Ms. Green has influenced decision-makers in Federal, State, and local government as well as private organizations in their use of remote sensing, especially Landsat, for a broad range of applications including water management, forestry, wildlife habitat management, storm mitigation, wildfire risk management, coastal management, ecosystem evaluation, agricultural monitoring, wildfire fuels management and damage assessment, wetland management, and land use/land cover change detection and analysis.
As a highly respected voice from private industry, Ms. Green has advocated for the utility and continuity of land-imaging observations. She played an important role in crafting language for the 1992 Land Remote Sensing Policy Act, which provided for the continuity of Landsat observations and enabled the effective long-term archiving and distribution of land-imaging data to a wide range of users. Ms. Green has continued to provide valuable policy insights throughout her career through her service on the National Satellite Land Remote Sensing Data Archive Advisory Committee, the National Geospatial Advisory Committee and NASA’s Applied Sciences Advisory Committee.
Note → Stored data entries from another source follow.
These calculated values have been blurred a little, so none is exact.

For a vacancy–nitrogen defect pair (Vac_Al–N_O) in theta-alumina (remark: N_O–v_Al can rearrange into a lower defect), the metastable transition level below conduction band (0/-1) at the approximate HSE level of theory is about 3.5 eV.
Within the approximate HSE approximation, the metastable transition level below conduction band (0/-1) for fluorine substituting for tellurium in zinc-blende cadmium telluride takes the value about 0.47 eV.
The entry for a silicon–nitrogen defect pair (Si_Zr–N_O) in baddeleyite (zirconia) records the approximate HSE metastable transition level below conduction band (+2/+1) as about 2.10 eV.
Approximate HSE | an oxygen–tantalum defect pair (O_i–Ta_Hf) in ordered Hf0.5Zr0.5O2 (Pc, chemically ordered alloy) | metastable transition level below conduction band (-5/-6) | about -0.03 eV
The short answer is that the approximate HSE metastable transition level below conduction band (-1/-2) for Hf on Si's site next to S on O's site in α-quartz SiO2 (P3221) (remark: some electrons of Hf_Si–S_O(-2) may be the host's own; the host may rearrange around Hf_Si–S_O(-2)) is about 0.59 eV.
For the metastable transition level below conduction band (+4/+3) of an yttrium–carbon defect pair (Y_Zr–C_O) in monoclinic zirconia, approximate HSE yields about 3.2 eV.
The approximate HSE prediction for the metastable transition level below conduction band (+1/0) of interstitial hydrogen in sinoite (disilicon dinitride oxide) is 1.42 eV.
Note that the approximate HSE metastable transition level below conduction band (-1/-2) for an oxygen–aluminum defect pair (O_i–Al_Ga) in β-gallium oxide (C2/m) is 1.2 eV.
For the metastable transition level below conduction band (0/-1) for an oxygen–carbon defect pair (O_N–C_N) in sinoite (disilicon dinitride oxide) (remark: C_N–O_N(0) has rearranged away from the named sites), the approximate HSE value is about 1.0 eV.
Q: What is the approximate HSE metastable transition level below conduction band (+3/+2) for nitrogen substituting for oxygen in wurtzite zinc oxide (remark: the host may rearrange around N_O(+3))? A: 1.81 eV.
Here the metastable transition level below conduction band (-2/-3) for a fluorine–beryllium defect pair (F_i–Be_Si) in 4H-silicon carbide (remark: Be_Si–F_i can rearrange into a lower defect) is given by approximate HSE as 1.0 eV.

Ms. Green has devoted significant personal time and energy to supporting and promoting professions within remote sensing, mapping, and photogrammetry along with providing leadership to professional societies. Notably, Ms. Green is the first woman to have received the highest honor, the Lifetime Achievement Award, from the American Society of Photogrammetry and Remote Sensing (ASPRS). Ms. Green has also served as president of ASPRS and the Management Association for Private Photogrammetric Surveyors.
Group Award: The Landsat 5 Flight Operations Team
The Landsat 5 success story is a culmination of many factors, chief among them the extraordinary talent and dedication of the Landsat 5 Flight Operations Team (Team). Without its skill and dedication, the mission would have never achieved nearly 30 years of operation, and the world’s land remote sensing data record would be far less rich.
The Landsat 5 mission was launched on March 1, 1984, the fifth in a series of Earth observation satellites developed, launched, and managed in partnership by USGS and NASA. No one could anticipate at that time that this mission would eventually enter the Guinness Book of World Records as the longest-running Earth observation satellite, finally decommissioned after more than 29 years on June 5, 2013. Such an extraordinarily successful record was achieved thanks to the men and women of the Team.
The Team consistently prevented substantive loss of critical observations for Earth scientists, application users, and decision-makers. In its lifetime, Landsat 5 was the first satellite to image the Chernobyl nuclear accident in 1986, to detail the extent of tropical deforestation, and to make the critical connection between the first Landsat images of the 1970s to those taken in the 2000s. The achievements of the Landsat 5 mission are long and storied, and the efforts undertaken by the USGS, NASA, and the Team are integral to the history of the mission.
Throughout its life, the satellite and payloads battled numerous anomalies which put the mission at risk. However, while many of those challenges might have brought the mission to an end, the Team found novel, creative approaches to resolve the issues, allowing Landsat 5 to continue operations into its third decade.
In so doing, the Team enabled the establishment and continuation of a worldwide “gold standard” for image quality and coverage that has come to epitomize the Landsat satellites. The efforts of the entire Team were outstanding, making its members highly deserving of the William T. Pecora Award. Without a highly organized and successful Team, the mission – and its long record of remote sensing science contributions to humanity – could not have lasted so long.